Bishop Blasé Cupich of Spokane, Wash., who is overseeing a review of the plan, said the missteps appeared to involve problems of compliance, not weaknesses in the document itself. The U.S. Conference of Catholic Bishops adopted the policy, called the “Charter for the Protection of Children and Young People,” in 2002 as the clergy sex abuse crisis spread through every American diocese. The centerpiece of the reforms was a promise that bishops would bar credibly accused clergy from any church work.

“I would point out that there are nearly 200 dioceses in the United States,” said Cupich, chairman of the bishops’ child safety committee. “The charter, as is, works.”

Cupich briefly presented the minor revisions to the U.S. Conference of Catholic Bishops during a meeting in Bellevue and urged his fellow church leaders to accept the suggestions. Cupich’s committee will meet Wednesday night to review any additional amendments other bishops suggested ahead of a vote Thursday.

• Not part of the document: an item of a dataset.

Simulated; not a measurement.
{"formula": "Ca2Pd2Au", "space_group": "C2/c", "property": "orbital make-up of the electronic states", "method": {"name": "r²SCAN, with Löwdin's projections of the states", "program": "our DFT code", "known_error": "In our tests on 61 crystals, our DFT code and VASP agreed within 0.05 eV on a centre and 1 point on a share nine times in ten, but another choice of orbitals often changes a share by 10 to 60% of itself, and typically moves a centre by 0.1 eV, or by 0.3 for an early metal's d and 0.7 for a metal's p."}, "notes": ["Our DFT code projects the states on free atoms' orbitals, made orthogonal by Löwdin's method, and our own script averages over energy, so counts and shares are approximate.", "A shell's centre is the mean energy of the middle 80% of its filled states, over all its element's atoms, and its marks are the means around their 10% and 90% points. Its count includes its share of the bonds, so a formally empty shell has one too.", "Energies are from the Fermi level, and states are counted down to −12 eV. A shell may have gaps between its marks, so its centre is a mean and needn't be a level. Weight in a distant band can pull a mark far out, and the centre too.", "Densities of states are of both spins, and are converged to about 5%, except beside narrow peaks and in dips. Those at the Fermi level are averaged over about 0.1 eV, so beside a steep edge they take in its tail.", "The empty d shell of Ca is projected on for the shares, and not for the counts.", "The d shell of Ca is wide enough to take in part of the neighbours' states, so its weight at the Fermi level can be too high.", "These states are calculated without spin–orbit coupling, which would split Au 5d."], "caution": "Some of these results are doubtful; see the notes after them.", "values": {"filled_shells": {"Pd 4d": {"electrons_per_atom": 9.6, "centre_eV": -2.71, "lower_mark_eV": -4.3, "upper_mark_eV": -1.6}, "Au 5d": {"electrons_per_atom": 9.8, "centre_eV": -4.66, "lower_mark_eV": -5.2, "upper_mark_eV": -2.6}}, "states_at_the_fermi_level_per_eV_per_atom": 0.26, "mean_states_per_eV_per_atom_in_ranges_from_the_fermi_level": {"−1.5 to 0 eV": 0.41, "−0.3 to 0 eV": 0.25, "0 to 0.3 eV": 0.32, "0 to 1.5 eV": 0.45}, "shares_at_the_fermi_level_percent": {"Ca 3d": 28, "Pd 4d": 14, "Au 5d": 4, "the rest": 53}, "states_at_the_fermi_level_per_eV_per_atom_of_its_element": {"Ca 3d": 0.19, "Pd 4d": 0.094, "Au 5d": 0.052}}, "structure": {"cell": {"a": 9.747, "b": 5.578, "c": 8.154, "beta": 106.29}, "sites": [["Ca", "8f", 0.151, 0.143, 0.1507], ["Pd", "8f", 0.1303, 0.3694, 0.4978], ["Au", "4e", 0, 0.6976, 0.25]], "relaxed_in": "r²SCAN", "starting_structure": "a calculated one from the Alexandria database"}, "ground_state": {"method": "r²SCAN", "program": "our DFT code", "energy_above_hull_meV_per_atom": 12, "magnetic_order": "none"}, "notes_on_the_results": {"notes": ["Within 1.5 eV of the Fermi level the density of states, per eV and atom and averaged over about 0.1 eV, is highest (1.04) at the lower end of that range. Within 1.5 eV of the Fermi level it is lowest (0.25) at −0.15 eV.", "The rest of the states lies in shells that aren't named, such as most elements' outer s, or in no orbital, as between the atoms. At the Fermi level it is so large that the named shells are a poor description. Most metals' empty p shells aren't projected on, so their neighbours' counts and shares take in part of that weight."]}, "run_times": {"this_property": ["Our DFT code, r²SCAN single point with density of states, 2 runs (10 atoms, 320 k-points, 1,764-point k-mesh for the density of states): 45 to 49 s each on 16 vCPUs (AMD EPYC).", "Of these, the runs added for the analysis of the shells (methods run: r²SCAN) used 12 vCPU-minutes.", "Of these, the runs added for the analysis of the Fermi level (methods run: r²SCAN) used 13 vCPU-minutes.", "A calculation may also rest on runs that weren't added for it."]}}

The national policy came under renewed scrutiny in February, when a grand jury accused the Archdioceses of Philadelphia of keeping about three dozen credibly accused priests in ministry.

A high-ranking archdiocesan official who oversaw priests was also charged with child endangerment for allegedly transferring accused clergy among parishes. He is the first senior church official facing such a charge in the decades-long abuse scandal.

Then last month, Missouri Bishop Robert Finn of the Diocese of Kansas City-St. Joseph, acknowledged that he kept in ministry a priest who took pornographic pictures of girls in his parish. Finn also acknowledged that he did not read a letter that a Catholic school principal had written a year before the priest was arrested warning about the cleric’s behavior.

In both cases, questions were raised about whether bishops had taken the cases to their local review boards, which church leaders created in each diocese to help them evaluate abuse claims. Following the grand jury report, Ana Maria Catanzaro, the head of the local Philadelphia review board, said her archdiocese had kept some cases from the board and had “failed miserably at being open and transparent.” Observers, both inside and outside the church, wondered whether similar lapses were occurring in other dioceses.

These problems were not addressed in the discussion Wednesday. Philadelphia Cardinal Justin Rigali did not attend the Bellevue meeting. His spokeswoman said he is in the Czech Republic representing the pope at a celebration of St. John Neumann. Finn did attend, but did not speak from the floor after Cupich made his presentation.

Under the proposed changes, child pornography would be added to the definition of sex abuse and church leaders would be instructed to tell police and the pope’s U.S. ambassador about any abuse allegations against a fellow bishop. However, most of the changes proposed by Cupich’s committee would simply update the document to clarify that it has been in place for nine years.

Ohio federal Judge Michael Merz, a former chairman of the bishops’ National Review Board and a survivor of sex abuse, helped with the review and said he personally would have liked to have seen some changes that would have strengthened the role of the diocesan review boards. But Merz cautioned, “I wouldn’t generalize from the experience of the board in Philadelphia.” He said he has spoken with members of other diocesan review boards who have said they have good communication with their bishops.

Enforcement of the national policy has always been a contentious issue. Bishops answer only to the pope. No U.S. bishop has ever been disciplined for failing to protect children from an abuser and bishops rarely publicly criticize fellow prelates over how they respond to abuse claims.

“We don’t have the ability or authority to sanction anyone,” Cupich said in a news conference.

But David Clohessy, national director of the Survivors Network of those Abused by Priests, said that for years, bishops told his group the church would never adopt a national abuse prevention policy, so Clohessy doesn’t accept arguments that nothing can be done to ensure compliance.

“Where there is a will there is a way, especially in a monarchy,” Clohessy said. “The policy certainly could clearly say that church supervisors who don’t fingerprint workers quickly and conduct background checks and provide real prevention training will be demoted.”

Separately during the meeting, the bishops will vote on a statement explaining the church’s opposition to physician-assisted suicide. The bishops had also planned to discuss a much-debated voting guide called “Faithful Citizenship,” which they release ahead of each presidential election to explain Catholic teaching on key issues such as abortion. A spokeswoman for the bishops said that discussion of the guide was “off the public agenda.” She would not elaborate.